Second in a series on ASC-740 fundamentals. Subscribe to TaxOps blog for the full series.
ASC-740 (formerly known as “FAS 109″), addresses the accounting for income taxes that result from an enterprise’s activities during the current and preceding years. Before we launch into calculating the ASC-740 provision, we must first understand the key terms and definitions found in the guidance. You can refer to this guide in calculating the provision.
ASC-740 liability
Organizations are required to establish a tax reserve for potential liabilities that could result from uncertain tax positions.
Current tax provision
A current expense or benefit tax provision is a tax liability or refund that can be expected on the current year’s tax return. It can also include a prior year’s return-to-accrual adjustment or any changes in provision liability for open tax years.
Deferred tax asset
A Deferred Tax Asset (DTA) is a future benefit the company can reasonably expect. The tax effect of future deductible amounts impacts loss carryovers and credit carryovers. In calculating a DTA, companies should consider the need for a valuation allowance .
Deferred tax liability
A Deferred Tax Liability (DTL) is a future liability that affects future taxable income amounts. The actual liability may be affected by tax laws and rate changes in the period the DTL is expected to be settled or realized. The DTL is calculated separately for each tax-paying component in each jurisdiction, and for each individual entity or group of entities consolidated for tax purposes. A DTL is either classified as current or non-current based on the underlying asset or liability.
Deferred tax provision
A deferred expense or benefit is a tax liability or refund that will eventually be paid or received. The deferred expense can be adjusted by any changes in net deferred tax assets or liabilities relating to the balance at the beginning of the year versus the balance at the end of the year. Changes in the valuation allowance may also adjust the deferred tax position.
Effective tax rate
An effective tax rate (ETR) is the total tax expense divided by book income. Calculating the ETR requires rate reconciliation, and reconciliation between the tax expense or benefit computed by applying the statutory federal rate to book income and the actual expense recorded as income tax expense or benefit.
Permanent difference
Differences that arise from statutory provisions under which specified revenues are exempt from taxation and certain expenses are not allowed as deductions in determining taxable income. Among the expense disallowed under permanent difference is non-taxable income (tax-exempt interest); non-deductible expenses (fines and penalties); limited expenses (meals and entertainment); and tax credits. Permanent differences are considered when measuring taxes payable or refundable (current tax expense). These differences are generally found on the income statement, and impact total tax expense and the effective tax rate.

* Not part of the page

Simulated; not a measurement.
{"formula": "Y2AgAuS4", "space_group": "P-6m2", "property": "refractive index and optical absorption", "method": {"name": "r²SCAN+rVV10 by independent particles, moved to HSE06's gap, without excitons, local fields, phonons or spin–orbit coupling", "program": "dft", "known_error": "In our tests on 54 crystals with direct gaps over 1.2 eV, it missed the refractive index measured below the gap by 3% on average, while Abbe numbers were about a quarter too high, and absorption near the edge was often only half the measured."}, "notes": ["If p, d or f levels of Au form a band edge, spin–orbit coupling mixes them, which can brighten a weak or forbidden transition, though not one that parity forbids.", "The onsets share the error of HSE06's gap. In our tests on 80 compounds of Cu or Ag, HSE06 missed the measured gap by 0.35 eV on average, and was usually too narrow.", "The remaining notes are on the crystal's structure and ground state.", "r²SCAN+rVV10 puts Cu's and Ag's filled d levels too high, so such a compound's gap is typically 0.6 to 1.1 eV too narrow, and can close.", "With spin–orbit coupling a gap in r²SCAN+rVV10 is usually too narrow, so it needn't be nearer the real one than the gap without."], "caution": "Some of these results are doubtful; see the notes after them.", "values": {"refractive_index_at_long_wavelengths": 2.3, "electronic_permittivity": 5.3, "refractive_index_at_589_nm": 2.43, "refractive_index_at_589_nm_by_polarisation": {"across c": 2.33, "along c": 2.6}, "birefringence_at_long_wavelengths": 0.237, "birefringence_at_589_nm": 0.27, "abbe_number": 14, "onset_of_direct_absorption_at_1_per_μm_eV": 3.65, "onset_above_band_gap_eV": 0.84, "onset_of_direct_absorption_at_10_per_μm_eV": 3.73, "direct_absorption_at_589_nm_per_μm": 0, "efficiency_of_an_ideal_solar_cell_0.5_μm_thick_by_direct_absorption_percent": 0.7}, "structure": {"cell": {"a": 4.046, "c": 14.884}, "sites": [["Ag", "1a", 0, 0, 0], ["Y", "2h", "1/3", "2/3", 0.2523], ["Au", "1f", "2/3", "1/3", 0.5], ["S", "2g", 0, 0, 0.157], ["S", "2i", "2/3", "1/3", 0.3469]], "relaxed_in": "r²SCAN+rVV10", "starting_structure": "a calculated one from the Open Quantum Materials Database"}, "ground_state": {"method": "r²SCAN+rVV10", "program": "dft", "energy_above_hull_meV_per_atom": 85, "magnetic_order": "none"}, "notes_on_the_results": {"notes": ["Every transition is moved up by 0.78 eV, which makes the least direct gap 3.07 eV, as in HSE06. The band gap in HSE06 is 2.81 eV, and without phonons nothing is absorbed between the two.", "The transition across r²SCAN+rVV10's least direct gap, at Γ, is forbidden or nearly so: its Kane energy 2|p|²/m is under 0.01 eV. The first transition at that point whose mean Kane energy is 1 eV or more lies 1.13 eV higher.", "Direct absorption that is under 1 per μm, but can still matter in a thick piece, begins at the least direct gap of 3.07 eV.", "The polarisations' onsets lie close together: their spread, from where one reaches 1 per μm to where all do, is 0.06 eV.", "Up to 10 eV, the mean ε₂, smoothed, has peaks of 6.8 at 4.4 eV, 5.9 at 5.6 eV, 7.3 at 6.4 eV and 8.1 at 7.1 eV.", "Sunlight (AM1.5G) offers 3.0 mA/cm² above the band gap of 2.81 eV, of which a film 500 nm thick on a mirror, with no reflection at its front, absorbs 0.3 by direct transitions. With only the radiative loss of a perfect absorber with that gap, a film's efficiency would be 0.7%.", "Spin–orbit coupling, which is left out, narrows the least direct gap by 0.11 eV, and may move the onsets by as much."]}, "run_times": {"this_property": ["HSE06 single point with band energies (8 atoms, 72 k-points, bands at 1 k-point): 24 s on 16 vCPUs (AMD EPYC).", "r²SCAN+rVV10 single point with independent-particle optics, 2 runs (8 atoms, 98 k-points): 29 s (1 k-point for the optics, 25 empty bands) and 4.4 min (49 empty bands) on 4 vCPUs (AMD EPYC).", "Together these used 26 vCPU-minutes."]}}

Return-to-Accrual adjustment
Also known as the “Return-to-Provision” adjustment or “Prior Year
True-up,” a Return-to-Accrual (RTA) adjustment results from the comparison of individual items included in the prior year provision to the final income tax returns. These adjustments can relate to permanent items that generally affect the income statement or temporary items, such as a reclassification between balance sheet accounts.
Temporary difference
Temporary differences occur because the book and tax treatment of certain transactions are different. It is a difference between the tax basis of an asset or liability and its reported amount in the financial statements that will result in taxable or deductible amounts in future years when the reported amount of the asset or liability is recovered or settled, respectively. Temporary differences show up on the balance sheet, and can include carryovers, such as net operating losses and credits. It is expected that temporary differences will be recovered and settled at their financial statement amounts.
Uncertain tax position
ASC 740-10 (formerly known as FIN 48) addresses and establishes uniform accounting for “uncertain tax positions”. Although there may be substantial authority to take a position on a return for a particular income or expense item, the possibility of success may ultimately not be “more likely than not”. In these situations, the benefit of the position cannot be taken for financial reporting purposes until the tax year is closed or the taxpayer ultimately prevails on the issue with the IRS or other reporting entity.
Total tax provision
A total tax provision is a book basis expense resulting from current expenses (benefit) plus deferred expenses (benefit). It may also include increases or decreases to uncertain tax positions. A total tax provision equals the amount of total tax that will be paid or refunded in connection with income, expenses, and events that are captured in this period’s financial statements. The total tax provision can increase due to adjustments in the uncertain tax position relating to new or existing items. Similarly, the provision can be decreased when uncertain tax positions are not settled with cash or other tax attributes.